Although we are still in the 'data wrangling' phase of our study, rather than exploratory data analysis, looking at feature distributions is warranted. Here, we examine whether distributions look plausible or wrong.
# `hist` method used to plot histograms of each of the numeric features w/ figsize and space between plots specified
ski_data.hist(figsize=(15,10))
plt.subplots_adjust(hspace=.5);
What features do we have possible cause for concern about and why?
SkiableTerrain_ac
because values are clustered down the low end,Snow Making_ac
for the same reason,fastEight
because all but one value is 0 so it has very little variance, and half the values are missing,fastSixes
raises a red flag; it has more variability, but still mostly 0,trams
also may get a red flag for the same reason,yearsOpen
because most values are low but it has a maximum of 2019, which strongly suggests someone recorded a calendar year rather than number of years.The distribution of skiable terrain looks odd. As it so happens, one resort has a massive amount of skiable terrain: Silverton Mountain, Colorado.
ski_data[ski_data.SkiableTerrain_ac > 10000].T
39 | |
---|---|
Name | Silverton Mountain |
Region | Colorado |
state | Colorado |
summit_elev | 13487 |
vertical_drop | 3087 |
base_elev | 10400 |
trams | 0 |
fastEight | 0.0 |
fastSixes | 0 |
fastQuads | 0 |
quad | 0 |
triple | 0 |
double | 1 |
surface | 0 |
total_chairs | 1 |
Runs | NaN |
TerrainParks | NaN |
LongestRun_mi | 1.5 |
SkiableTerrain_ac | 26819.0 |
Snow Making_ac | NaN |
daysOpenLastYear | 175.0 |
yearsOpen | 17.0 |
averageSnowfall | 400.0 |
AdultWeekday | 79.0 |
AdultWeekend | 79.0 |
projectedDaysOpen | 181.0 |
NightSkiing_ac | NaN |
We'll Google this resort to see if there is anything unusual to be found at Silverton.
Spot checking the data, we see our top and base elevation values agree, but the skiable area is blatantly wrong. Our data set says this value is 26,819, but the value we've just looked up is 1,819. The last three digits agree. This looks like human error. We can confidently replace the incorrect value with the one we've just found. Had we access to the client, we would report this back and ask for the correction.

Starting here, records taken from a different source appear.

Ag(111)/SrO-terminated SrTiO3(001) interface by r2SCAN+rVV10 => interface distance d_int 2.68 Å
Computed values

[BEEF-vdW] HfTi2GeO8 (Immm), (010) surface, 9.7 Å film: electron affinity (EA) = 6.02 eV
[HSE12s] double perovskite Y2CoMnO6(010) surface, 5.6 Å thick layer (remark: doubtful: this k-mesh is coarse for a metal): electron affinity (EA) = 4.39 eV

Calculated properties

* Cd$_2$In$_2$Te$_5$ [P2$_1$, monoclinic]: DD-r²SCANH with spin-orbit coupling calculated E$_g$ 1.60 eV
* NaLiBa$_3$Ca$_5$B$_6$N$_{12}$ [Cm, monoclinic]: r²SCAN magnetization M 0.00 μB/atom
* CsYTe$_2$ [P6$_3$/mmc, hexagonal]: r²SCAN+rVV10 magnetization M 0.00 μB/atom
* AgMg$_3$Pd(PO$_4$)$_3$ [C2/c, monoclinic]: r²SCAN+rVV10 E$_f$ -2.41 eV per atom
* Ca$_3$Sn$_2$O$_7$(031) surface [Amm2, orthorhombic]: r²SCAN (remark: may be polar) specific surface energy 1.31 J/m²
* W2P [P4/nmm]: DFT-LDA magnetization M 0.00 μB/atom
* MoP$_2$O$_6$ [C2/c, monoclinic]: r²SCAN+U average volume per atom 14.5 A^3/atom
* PtMo$_2$O$_8$ [P2/c, monoclinic], nitrogen on the oxygen site (NO): the study of a defect (r²SCAN+rVV10, against HSE06's band edges) mid-gap defect formation energy in the most favourable chemical-potential limit 2.90 eV
* CsBa20O20 [P1]: r²SCAN+rVV10 mass density 5.94 g/cm³, energy relative to competing phases 39 meV/atom, E$_{coh}$ per atom 5.22 eV per atom
* inverse spinel Cd$_2$SnO$_4$ [Imma, orthorhombic]: r²SCAN STH binding energy 0.34 eV, hole polaron level above the VBM 0.86 eV
* Ag$_6$Ti$_2$SnS$_9$ [R3, rhombohedral]: r²SCAN magnetization M 0.00 μB/atom
* In$_2$Ge$_2$O$_7$ [C2/m, monoclinic], no spin: r²SCAN calculated min. direct gap 2.72 eV
* MnTi3Te6 [R-3], (11-23) surface: r²SCAN E$_{vac}$ − E$_F$ 4.83 eV
* BaKNb5O9 [P4mm, tetragonal]: r²SCAN average volume per atom 13.2 A^3/atom
* K2La2AlNb2O10 [I4/mmm]: r²SCAN incompressibility 116 GPa
* Fe$_3$AlSi$_2$ [P4/mmm, tetragonal]: r²SCAN mass density 6.43 g/cm³, E$_{coh}$ per atom 4.75 eV per atom, total DOS at the Fermi energy 0.234 per eV per atom
* WNi$_6$Sn [Pmmn, orthorhombic]: r²SCAN mass density 11.27 g/cm³, energy relative to competing phases 24 meV/atom, E$_{coh}$ per atom 4.97 eV per atom, total DOS at the Fermi energy 0.58 per eV per atom
* Ba2Ta7O8S2 [I4/mmm]: r²SCAN weighted surface energy of the Wulff shape 0.60 J/m², surface area fraction of the dominant form on the equilibrium crystal shape 71 %, flatness of the minimum-surface-energy crystal shape 4.8, elongation of the Wulff polyhedron 1, Wulff shape sphericity Ψ 0.61, energy of formation for a particle 5 nanometres in size -2.265 eV per atom
* CsTbTeCl$_2$(101) surface [Pnma, orthorhombic], against: Si: band alignment (HSE06, as a correction to r²SCAN+rVV10) (remark: 4f levels left out) HSE06 conduction-band discontinuity ΔE$_C$ at the lowest-energy face with respect to silicon 2.00 eV, hole barrier height from Si (HSE06, most stable facet) -0.54 eV, minimum band offset relative to silicon (HSE06) -0.54 eV
* Mo$_3$Ge$_2$Si$_4$(131) surface [Fmmm, orthorhombic]: r²SCAN E$_{vac}$ − E$_F$ 5.02 eV
* InAl(BO$_3$)$_2$ [R$\bar{3}$, rhombohedral]: r²SCAN E$_f$ -2.63 eV per atom
* B2O5Tl2Zn [C2, monoclinic]: r²SCAN E$_f$ -1.87 eV per atom
* NaTaNb$_{12}$O$_{33}$ [Amm2, orthorhombic]: r²SCAN average volume per atom 14.8 A^3/atom
* VRu4Ge3 [Im-3m]: r²SCAN modulus of rigidity (G) 99 GPa, Young modulus 263 GPa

Simulation summary

[r²SCAN+U+rVV10] rhombohedral Tl₂PbMnBr₆ in R3̄: shortest Mn–Br distance = 2.67 Å, shortest Pb–Br distance = 2.99 Å, shortest Tl–Br distance = 3.30 Å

DFT results

diamond cubic Si (Fd-3m), Zn on Si's site next to Zn on Si's site, charge 0, spin 1, about D3d symmetry, nucleus: Si with 4 Si at 2.34 to 2.36 Å, 2.34 Å from the atom with the most spin, mean of 12 alike by PBEsol on HSE06 geometries (remark: the ground state is unsure; probably depends on the cell's size) → Voronoi spin population of the atom 0.017 electrons
β-Si3N4 (P63/m), Si on N's site next to a vacancy of N, charge +1, spin 1/2, on the N site with 3 Si at a mean 1.73 Å and the N site with 3 Si at a mean 1.74 Å, about C1 symmetry, nucleus: Si with 2 N at 1.79 to 1.82 Å and 1 Si at 2.22 Å, 2.62 Å from the atom with the most spin by DD-PBE0 on HSE06 geometries → Voronoi spin population of the atom 0.162 electrons
4H-SiC (P63mc), F on C's site next to N on C's site, 4H polytype, charge +1, spin 1/2, on the hexagonal site of C and the quasi-cubic site of C, about C1 symmetry, nucleus: C with 4 Si at 1.88 Å, 4.93 Å from the atom with the most spin by r²SCAN on HSE06 geometries (remark: this charge is never the stable one) → Voronoi spin population of the atom 0.035 electrons
zinc blende SiGe, copper atom occupying a silicon lattice site (Cu_Si), an ordered alloy, charge 0, spin 1/2, about Cs symmetry, nucleus: Ge with 4 Si at 2.40 to 2.41 Å, 3.95 Å from the atom with the most spin by PBEsol on HSE06 geometries (remark: not the lowest state that a search found; not HSE06's ground state; probably depends on the cell's size; a mean over unlike nuclei or directions; sensitive to the k-mesh) → Voronoi spin population of the atom 0.026 electrons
Simulation summary

When Sc2HfO4S (P63/mmc) is calculated with GGA-PBE, the formation energy is -3.2 eV/atom.

We ran r²SCAN on the thorium cobalt boride ThCo2B2 (I4/mmm) and found that its volume is 13 Å³/atom.

When the uranium nickel phosphide UNi2P2 (I4/mmm) is calculated with GGA-PBE, the largest atomic moment is 1.73 μB, the magnetisation is 0.00 T, the size of the spin polarisation at Fermi level is 0.0 % and the lead of parallel spins over the best other order is -11 meV per magnetic atom.

When the rubidium lithium cadmium sulfide RbLiCd3S4 (Cm) is calculated with r²SCAN, the formation energy is -1.0 eV/atom.

We ran an optimally tuned hybrid with spin-orbit coupling on BaCd(SO4)2 (C2) and found that its calculated band gap is 8.6 eV.

When Pd(BF4)F (P-1) is calculated with r²SCAN, the formation energy is -2.3 eV/atom.

When elpasolite Rb2NaAlF6 is calculated with r²SCAN, the calculated band gap is 8.2 eV.

When the cesium silver iodide Cs3AgI4 (I-43m) is calculated with an optimally tuned hybrid (PBE-based, with a spin-orbit correction), the calculated excess of the least direct gap over the band gap, by the optimally tuned hybrid is 0.00 eV.

We ran r²SCAN on V3BC (P21/m) and found that its formation energy is -0.7 eV/atom.

We ran r²SCAN on the barium magnesium zinc germanide Ba2MgZnGe2 (P-4m2) and found that its shear modulus is 24 GPa and its Young's modulus is 59 GPa.

When intermetallic MgPd (P4/mmm) is calculated with GGA-PBE, the volume is 16 Å³/atom. In the lab, MgPd (Pm-3m) shows a volume of 15.19 Å³/atom (diffraction).

We ran r2SCAN+U on NiMoO3F (Cc) and found that its largest atomic moment is 1.66 μB, its magnetisation is 0.00 T and its lead of parallel spins over the best other order is -71.9 meV per magnetic atom.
Calculations on BAs in F4̄3m (under uniaxial tension along [110], all other stress components relaxed) with DFT-r2SCAN yield a B-As bond length (most elongated bond of this type) under a tensile strain of 27.5% of 2.395 Å and a B-As bond length (most elongated bond of this type) under a tensile strain of 30% of 2.424 Å.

Pb₂H₇NS (Cc, no. 9) was studied in rVV10, where its formation energy equals -0.05 eV/atom. Within MACE-MPA-0 (machine-learned potential), Zr₄Pd₃Au (Pm, no. 6) is found to have a formation energy of -0.60 eV/atom. Within hybrid DFT (HSE06), Ir₂RhAl₄ (R3̄m, no. 166) is found to have a formation energy of -1.07 eV/atom. Gd₃Pb₇ (Cmmm, no. 65) was studied in DFT (r2SCAN), where its formation energy equals -0.45 eV/atom. Within DFT-PBEsol, ZrGa₂F₈ (C2/m, no. 12) is found to have a formation energy of -2.95 eV/atom. NbRu2Al3 (P4/mmm) was studied in DFT (LDA), where its formation energy equals -0.52 eV/atom. InSbS₂ (R3m, no. 160) was studied in DFT (LDA) (remark: doubtful: it includes the strain energy of another functional's geometry), where its formation energy equals -0.32 eV/atom. Within PET-OMat-S+D3(BJ) (machine-learned potential), C₅H₅NTe₃ (P1̄, no. 2) is found to have a formation energy of 0.27 eV/atom. Zr4C2PO (R-3m) was studied in SevenNet-l3i5 (machine-learned potential), where its formation energy equals -1.42 eV/atom. V₃ZnN₂ (P6₃/mmc, no. 194) was studied in DFT-PBEsol, where its formation energy equals -0.94 eV/atom. Mg₂Y₃ (P4/mmm, no. 123) was studied in DFT (LDA), where its formation energy equals -0.07 eV/atom. TiW₃ (Immm, no. 71) was studied in PET-OMAD-S (machine-learned potential), where its formation energy equals -0.07 eV/atom.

Calculated properties

G0W0 with spin-orbit coupling run on Cs2HgSnTe4 (space group I-42m) finished: computed band gap = 1.49 eV
HSE06+D3 run on AlBS3 (space group Cmc2_1) finished: computed band gap = 1.62 eV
First-principles data

Q: What does MN15-L give for NNa3 in No. 221?
A: The electronic density of states near the Fermi level (within about 0.2 eV) is 0.677 states/eV per atom and the Fermi-surface average of vF is 1.301 10⁵ m/s.

Q: What does PET-MAD-S 1.6 (machine-learned potential) give for Ba2MgP2 in No. 36 (remark: without LO-TO splitting)?
A: The highest-frequency Γ mode without LO–TO splitting is 289 cm-1.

Within r2SCAN, a (110) slab of HgMg<sub>2</sub>F<sub>6</sub> (P4<sub>2</sub>/mnm, tetragonal) is found to have an IP of 8.3 eV.
Nb<sub>2</sub>BaO<sub>6</sub> (C222<sub>1</sub>, orthorhombic) was studied in Boltzmann equation in r2SCAN, where its off-diagonal share of the lattice thermal conductivity at 300 K from r2SCAN Boltzmann transport equals 34.00 %, its ratio of the largest to the smallest principal lattice thermal conductivity at 300 K calculated with r2SCAN equals 1.29, its lattice thermal conductivity along the least conductive direction at 300 K (r2SCAN) equals 1.79 W m⁻¹ K⁻¹, its mode-averaged phonon linewidth normalized by frequency at 300 K with the r2SCAN meta-GGA equals 3.7 % and its directionally averaged lattice thermal conductivity κ<sub>L</sub> at 300 K from the r2SCAN phonon BTE equals 1.97 W m⁻¹ K⁻¹.
ScDyCaSe<sub>4</sub> (Pnma, orthorhombic) was studied in r2SCAN, where its volumetric mass density equals 5.27 g/cm³ and its energy relative to competing phases equals 18 meV per atom.
Within Boltzmann equation in the hybrid HSE06, Sc<sub>2</sub>CaTe<sub>4</sub> (P2/m, monoclinic) is found to have a relative coherence contribution to the lattice thermal conductivity at 300 K (BTE, HSE06) of 3.48 %, a κ<sub>L</sub> anisotropy (max/min) at 300 K from the HSE06 phonon BTE of 2.30, a lattice thermal conductivity along the least conductive direction at 300 K (BTE, HSE06) of 2.09 W m⁻¹ K⁻¹, a mean relative phonon linewidth at 300 K (HSE06) of 1.9 % and a HSE06-BTE ⟨κ<sub>l</sub>⟩ at 300 K of 3.70 W m⁻¹ K⁻¹.
tetragonal perovskite TaNaO<sub>3</sub> was studied in r2SCAN, where its clamped-ion dielectric permittivity ε(∞) equals 4.73, its lowest zone-centre optical mode frequency equals -17 1/cm and its highest zone-centre vibrational frequency including the LO shift equals 921 1/cm.
Within r2SCAN, ScCuBa<sub>2</sub>O<sub>4</sub> (P4/mmm, tetragonal) is found to have a formation enthalpy of -2.8 eV/atom.
Within r2SCAN, SnIn<sub>2</sub>ZnO<sub>6</sub> (Ibca, orthorhombic) is found to have a volumetric mass density of 6.84 g/cm³, an energy relative to competing phases of 30 meV per atom and a cohesive energy (E<sub>coh</sub>) of 4.44 eV/atom.
Within Meep, on r2SCAN+rVV10, Sn<sub>2</sub>Zn<sub>3</sub>Ru<sub>2</sub> (Pnma, orthorhombic) is found to have a wire-grid polarisation extinction ratio for 248 nm light of 35.2 dB and a TM transmittance of the wire-grid polarizer at 248 nm of 47 %.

Simulation summary

At the r2SCAN+rVV10 and r2SCAN level, CdAlBiTe in R3m shows a longitudinal piezoelectric e constant maximised over direction of 0.10 C/m2, an effective d33 along the optimum direction of 1.7 pC/N, a max. piezo charge constant d (shear mode) of 3.0 pC/N, an absolute value of the hydrostatic piezoelectric modulus dh of 0.9 pC/N, a longitudinal piezoelectric g constant maximised over direction of 13.8 mV m/N and a maximum piezoelectric coupling k² for the thickness mode of 0.1 %. According to r2SCAN+U and HSE06, AgMnV₂O₇ in C2, No. 5 has a longitudinal piezoelectric e constant maximised over direction of 0.96 C/m2, an effective d33 along the optimum direction of 15.4 pC/N, an absolute value of the hydrostatic piezoelectric modulus dh of 8.4 pC/N, a longitudinal piezoelectric g constant maximised over direction of 149 mV m/N, a maximum piezoelectric coupling k² for the thickness mode of 5.5 % and a max. thickness-shear k² of 14.1 %. At the r2SCAN+rVV10 and r2SCAN level, Cu₂MoSe₄ in I-42m, No. 121 shows a longitudinal piezoelectric e constant maximised over direction of 0.04 C/m2, an effective d33 along the optimum direction of 1.9 pC/N, a max. piezo charge constant d (shear mode) of 5.8 pC/N, an absolute value of the hydrostatic piezoelectric modulus dh of 0.0 pC/N, a longitudinal piezoelectric g constant maximised over direction of 25.2 mV m/N and a maximum piezoelectric coupling k² for the thickness mode of 0.0 %. At the r2SCAN+U and HSE06 level, Ce(HCO₂)₃ (cerium(III) formate) in R3m, No. 160 shows a longitudinal piezoelectric e constant maximised over direction of 0.39 C/m2, an effective d33 along the optimum direction of 6.5 pC/N, a max. piezo charge constant d (shear mode) of 12.6 pC/N, an absolute value of the hydrostatic piezoelectric modulus dh of 2.4 pC/N, a longitudinal piezoelectric g constant maximised over direction of 90.7 mV m/N and a maximum piezoelectric coupling k² for the thickness mode of 2.0 %. At the r2SCAN level, BaLaON in Pca21 shows a longitudinal piezoelectric e constant maximised over direction of 2.43 C/m2, an effective d33 along the optimum direction of 153 pC/N, a max. piezo charge constant d (shear mode) of 163 pC/N, an absolute value of the hydrostatic piezoelectric modulus dh of 45.3 pC/N, a longitudinal piezoelectric g constant maximised over direction of 257 mV m/N and a maximum piezoelectric coupling k² for the thickness mode of 34.8 %. According to r2SCAN, Ba₃MgTaNbO₉ in P3m1, No. 156 has a longitudinal piezoelectric e constant maximised over direction of 0.49 C/m2, an effective d33 along the optimum direction of 3.0 pC/N, a max. piezo charge constant d (shear mode) of 5.5 pC/N, an absolute value of the hydrostatic piezoelectric modulus dh of 1.3 pC/N, a longitudinal piezoelectric g constant maximised over direction of 10.1 mV m/N and a maximum piezoelectric coupling k² for the thickness mode of 0.3 %. According to r2SCAN+rVV10 and r2SCAN, Sn4GeTe4Se in R3m has a longitudinal piezoelectric e constant maximised over direction of 10.3 C/m2, an absolute value of the hydrostatic piezoelectric modulus dh of 73.0 pC/N, a longitudinal piezoelectric g constant maximised over direction of 99.3 mV m/N, a maximum piezoelectric coupling k² for the thickness mode of 43.7 % and a max. thickness-shear k² of 66.1 %. At the r2SCAN level, NbOF₃ (niobium oxytrifluoride) in P2₁2₁2₁, No. 19 shows a longitudinal piezoelectric e constant maximised over direction of 0.51 C/m2, an effective d33 along the optimum direction of 7.7 pC/N, a max. piezo charge constant d (shear mode) of 15.2 pC/N, an absolute value of the hydrostatic piezoelectric modulus dh of 0.0 pC/N, a longitudinal piezoelectric g constant maximised over direction of 77.4 mV m/N and a maximum piezoelectric coupling k² for the thickness mode of 3.5 %.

Simulation summary

r2SCAN gives Al on the Zn site in ordered Cd0.75Zn0.25Se [P-43m, No. 215] (1-in-4 replacement) a substitution energy of 0.50 eV.

LDA gives K on the Ba site in Al3MnBa [Pm-3m, No. 221] (1-in-8 replacement) (remark: doubtful: it includes the strain energy of another functional's geometry) a substitution energy of 1.45 eV.

MACE-MPA-0 (machine-learned potential) predicts that Ge on the Mn site in Mn2CuS4 [I41/amd, No. 141] (1-in-8 replacement) has a substitution energy of 1.06 eV.

HSE06 gives Sn on the Ga site (site 1 of 3) in Ga3In3P5As [Pm, No. 6] (1-in-6 replacement) (remark: doubtful: it includes the strain energy of another functional's geometry) a substitution energy of 1.67 eV.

# Print the 'SkiableTerrain_ac' value only for this resort w/ .loc
ski_data.loc[39, 'SkiableTerrain_ac']
26819.0
# Modify this value with the correct value
ski_data.loc[39, 'SkiableTerrain_ac'] = 1819
# Verify that the value has been modified
ski_data.loc[39, 'SkiableTerrain_ac']
1819.0
What does the distribution of skiable area look like now?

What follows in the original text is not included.